Let $z = k - 1, M = 51$ , and

$$g(z) = z(51 - z)(50 - z).$$

Since $f(k) = g(k - 1)$ , the maximum of $f$ is attained at $k_{\star} = z_{\star} + 1$ , where $0\leq z_{\star}\leq 49$ is the integer for which the function $g$ is the largest; recall that $1\leq k\leq 50$ . The derivative of $g(z)$ is

$$g^{\prime}(z) = 3z^{2} - 2(2M - 1)z + M(M - 1)$$

and the solutions of the equation $g^{\prime}(z) = 0$ are

$$z_{1,2} = \frac{2M - 1\pm\sqrt{M^{2} - M + 1}}{3}.$$

Since $(M - 1)^{2}< M^{2} - M + 1< M^{2}$ , we find that

$$\begin{array}{l}{{z_{1}\in\left(\frac{M-1}{3},\frac{M}{3}\right)=(16.67,17),}}\\ {{z_{2}\in\left(M-\frac{2}{3},M-\frac{1}{3}\right)=(50.33,50.67).}}\end{array}$$

The quadratic function $g^{\prime}(z)$ is negative on the interval $(z_{1},z_{2})$ and positive everywhere else.
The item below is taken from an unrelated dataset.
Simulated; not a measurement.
{"formula": "Ru2FeSn", "space_group": "Fm-3m", "property": "magnetic ground state among collinear orders", "method": {"name": "r²SCAN", "program": "dft", "known_error": "On metals of V to Ni other than oxides and halides in our tests, it told rightly whether a magnet has a net moment or is an antiferromagnet in 82 of 96, made strong magnets' net moments 14% too large on average, and gave moments to 13 of 22 that have no magnetic order."}, "notes": ["The moments are spins alone, and a site's is that within a sphere whose radius is about 0.4 of its atom's shortest bond.", "The values with spin–orbit coupling rest on a further run, with no atom moved and the spins started along c. All the others leave it out.", "The polarisation is averaged over about 0.1 eV.", "Moments that are too large can reverse the polarisation's sign, as they do in iron.", "In our tests r²SCAN made most magnetic metals' net moments too large, a few by over half. A weak moment can be several times too large, and even a large one may not be real."], "caution": "Some of these results are doubtful; see the notes after them.", "structure": {"cell": {"a": 6.184}, "sites": [["Ru", "8c", 0.25, 0.25, 0.25], ["Fe", "4a", 0, 0, 0], ["Sn", "4b", 0.5, 0.5, 0.5]], "relaxed_in": "r²SCAN", "starting_structure": "a measured one from the Crystallography Open Database"}, "values": {"magnetic_order": "ferromagnetic", "kind_of_order_is_decided_in_this_method": true, "net_moment_μB_per_formula_unit": 4.35, "magnetisation_T": 0.86, "site_moments_μB": {"Ru": 0.56, "Fe": 3.35}, "spin_polarisation_at_fermi_level_percent": 8, "with_spin_orbit": {"sizes_of_spin_moments_μB": {"Ru": 0.55, "Fe": 3.35}, "net_spin_moment_μB_per_formula_unit": 4.34}, "without_it_on_the_same_k_points": {"sizes_of_spin_moments_μB": {"Ru": 0.55, "Fe": 3.35}, "net_spin_moment_μB_per_formula_unit": 4.34}, "list_of_orders": [{"order": "parallel spins", "energy_meV_per_magnetic_atom": 0}, {"order": "spins opposed in 1/4 of the Fe–Fe pairs at 4.37 Å and half at 6.18 Å", "energy_meV_per_magnetic_atom": 65}, {"order": "spins opposed in half of the Fe–Fe pairs at 4.37 Å and all at 6.18 Å", "energy_meV_per_magnetic_atom": 135}, {"order": "spins opposed in 2/3 of the Fe–Fe pairs at 4.37 Å and 1/3 at 6.18 Å", "energy_meV_per_magnetic_atom": 180}]}, "measured": ["The measured magnetic order of its Fe atoms is ferromagnetic, at 15 K, by neutron diffraction, on a polycrystal (McCalla et al., arXiv:2105.06629, 2021).", "The measured ordered moment of its Fe atoms is 3.16 μB, at 15 K, by neutron diffraction, on a powder (Douglas et al., Physical Review B, 2016).", "A real order can be non-collinear, or repeat over a longer distance than any of the few arrangements that are calculated.", "An ordered moment that is measured by neutrons includes the orbital part, and in an antiferromagnet is lowered by zero-point fluctuations of the spins, while a calculated one is the spin within a sphere.", "Measured: ordered moment 0.4 μB (for Ru, 15 K, neutron powder diffraction).", "Measured: saturation moment per atom 0.825 μB (Heusler, 77 K, in a field of 7 kOe)."], "ground_state": {"method": "r²SCAN", "program": "dft", "energy_above_hull_meV_per_atom": 0}, "notes_on_the_results": {"notes": ["By their coarse meshes of k-points, the list's energies can be several meV off.", "This is the lowest state found from seven collinear starts. The list's distances and energies, per Fe, are from rougher runs with fewer k-points, on the structure relaxed from parallel spins. With the two compared states relaxed and with the full k-points, the best other state of short period lies 135 meV per Fe higher. An order that turns over less often, as with two layers up and two down, lies closer to parallel spins, at +63 meV per Fe with the full k-points, but isn't counted as the best other state. The list leaves out further states, from +186 up."]}}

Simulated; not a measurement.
{"formula": "Ca3As2", "space_group": "P-3m1", "property": "refractive index and optical absorption", "method": {"name": "r²SCAN+rVV10 by independent particles, moved to HSE06's gap, without excitons, local fields, phonons or spin–orbit coupling", "program": "dft", "known_error": "In our tests on 54 crystals with direct gaps over 1.2 eV, it missed the refractive index measured below the gap by 3% on average, while Abbe numbers were about a quarter too high, and absorption near the edge was often only half the measured."}, "notes": ["The onsets share the error of HSE06's gap. In our tests on 150 semiconductors to which it gave 1 to 4 eV, HSE06 missed the measured gap by 0.3 eV on average, and was up to about 1 eV too narrow in ionic ones.", "The remaining notes are on the crystal's structure and ground state.", "The gap in r²SCAN+rVV10 is typically 20 to 30% too narrow, by our tests."], "caution": "Some of these results are doubtful; see the notes after them.", "structure": {"cell": {"a": 4.787, "c": 7.043}, "sites": [["Ca", "1a", 0, 0, 0], ["Ca", "2d", "1/3", "2/3", 0.3379], ["As", "2d", "1/3", "2/3", 0.7732]], "relaxed_in": "r²SCAN+rVV10", "starting_structure": "a calculated one from the Alexandria database"}, "values": {"refractive_index_at_long_wavelengths": 2.73, "electronic_permittivity": 7.44, "refractive_index_at_589_nm": 3.27, "refractive_index_at_589_nm_by_polarisation": {"across c": 3.21, "along c": 3.37}, "birefringence_at_long_wavelengths": 0.055, "birefringence_at_589_nm": 0.159, "abbe_number": null, "onset_of_direct_absorption_at_1_per_μm_eV": 2.36, "onset_above_band_gap_eV": 0.56, "onset_of_direct_absorption_at_10_per_μm_eV": 2.56, "direct_absorption_at_589_nm_per_μm": 0.2, "efficiency_of_an_ideal_solar_cell_0.5_μm_thick_by_direct_absorption_percent": 13.3}, "ground_state": {"method": "r²SCAN+rVV10", "program": "dft", "energy_above_hull_meV_per_atom": 22, "magnetic_order": "none"}, "notes_on_the_results": {"notes": ["Every transition is moved up by 0.08 eV, which makes the least direct gap 2.09 eV, as in HSE06. The band gap in HSE06 is 1.80 eV, and without phonons nothing is absorbed between the two.", "The transition across r²SCAN+rVV10's least direct gap, at Γ, is allowed: its Kane energy 2|p|²/m is 2.57 eV, as a mean over polarisations (0.00 across c and 7.7 along c).", "Some polarisation reaches 1 per μm at 2.13 eV, and at 2.41 eV all of them do, a spread of 0.28 eV. By axis, it is first reached at 2.41 eV across c and 2.13 eV along c.", "Up to 9 eV, the mean ε₂, smoothed, has peaks of 13 at 3.3 eV and 9.3 at 5.0 eV.", "Light of 589 nm lies above the direct gap, so the index there is the real part of a complex one, which we haven't tested and which can change fast with the wavelength. The mean index rises by 1.1892 from 656 to 486 nm, for an Abbe number of 1.9, which doesn't count, since the crystal absorbs at or near those wavelengths.", "Sunlight (AM1.5G) offers 19.6 mA/cm² above the band gap of 1.80 eV, of which a film 500 nm thick on a mirror, with no reflection at its front, absorbs 9.7 by direct transitions. With only the radiative loss of a perfect absorber with that gap, a film's efficiency would be 13.3%.", "The remaining notes are on the crystal's structure and ground state.", "The crystal lies 22 meV per atom above another structure of this formula, one from our own calculations in space group Pnma."]}, "run_times": {"this_property": ["HSE06 single point with band energies (5 atoms, 144 k-points, bands at 1 k-point): 24 s on 16 vCPUs (AMD EPYC).", "r²SCAN+rVV10 single point with independent-particle optics, 2 runs (5 atoms, 144 k-points): 12 s (1 k-point for the optics, 25 empty bands) and 2.5 min (41 empty bands) on 4 vCPUs (AMD EPYC).", "Together these used 17 vCPU-minutes."]}}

This implies that $g$ is increasing on $(- \infty ,z_{1})$ , decreasing on $(z_{1},z_{2})$ , and increasing on $(z_{2}, + \infty)$ . Hence, the value $0\leq z_{\star}\leq 49$ where $g$ attains its maximum is either $\lfloor z_{1}\rfloor = 16$ or $\lceil z_{1}\rceil = 17$ . In other words, $z_{\star}\in \{16,17\}$ , which corresponds to $k_{\star}\in \{17,18\}$ . Since $f(17) = 19040$ and $f(18) = 19072$ , we conclude that it is optimal to choose is $k = 18$ .